Engineering Misery

Last week we had a barrage of complaints on X about how crushing, debilitating and downright horrific it was to prepare a lunch for oneself. People experienced profound compassion for themselves. The drama of preparing lunch still hasn’t fully subsided with people complaining that rented apartments don’t have refrigerators and kitchens (which of course they do), thereby forcing them to rely on Doordash in order to stave off horrific and instant starvation.

This week another great hardship dropped:

Brutally difficult, you know? Brutally. The author of the “brutally difficult” post is a man.

The most basic psychological trick that you’d think everybody would know at this point is that if you tell yourself that everything is bad, you will experience everything as bad and will be very miserable. We process reality through words. We perceive things the way we describe them to ourselves. If we describe the most blissful, amazing situation as terrible, we will experience it as terrible. And vice versa, of course.

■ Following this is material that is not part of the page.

Simulation summary

NH2 adsorbed on NH-precovered Rh(111) with 6.0 NH per nm², 1.01 nm² cell
functional: rev-vdW-DF2
closest N(ads)–Rh(surf) contact: 2.08 Å
nitrogen–hydrogen bond length in the adsorbate: 1.02 Å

People get trapped into distorting their reality in negative directions without wanting to. There is a lot of peer pressure that convinces them that enacting misery is the trendy thing to do. They go on social media and see everybody compete in how deprived and persecuted they are. They go to work or to any peer group and, again, observe a misery competition. It’s very tempting to participate and many people do just that. They have no idea why they start feeling sad and depressed. Gratitude rituals are popular because they allow a person to escape into a private bubble from these collective rituals of self-pity.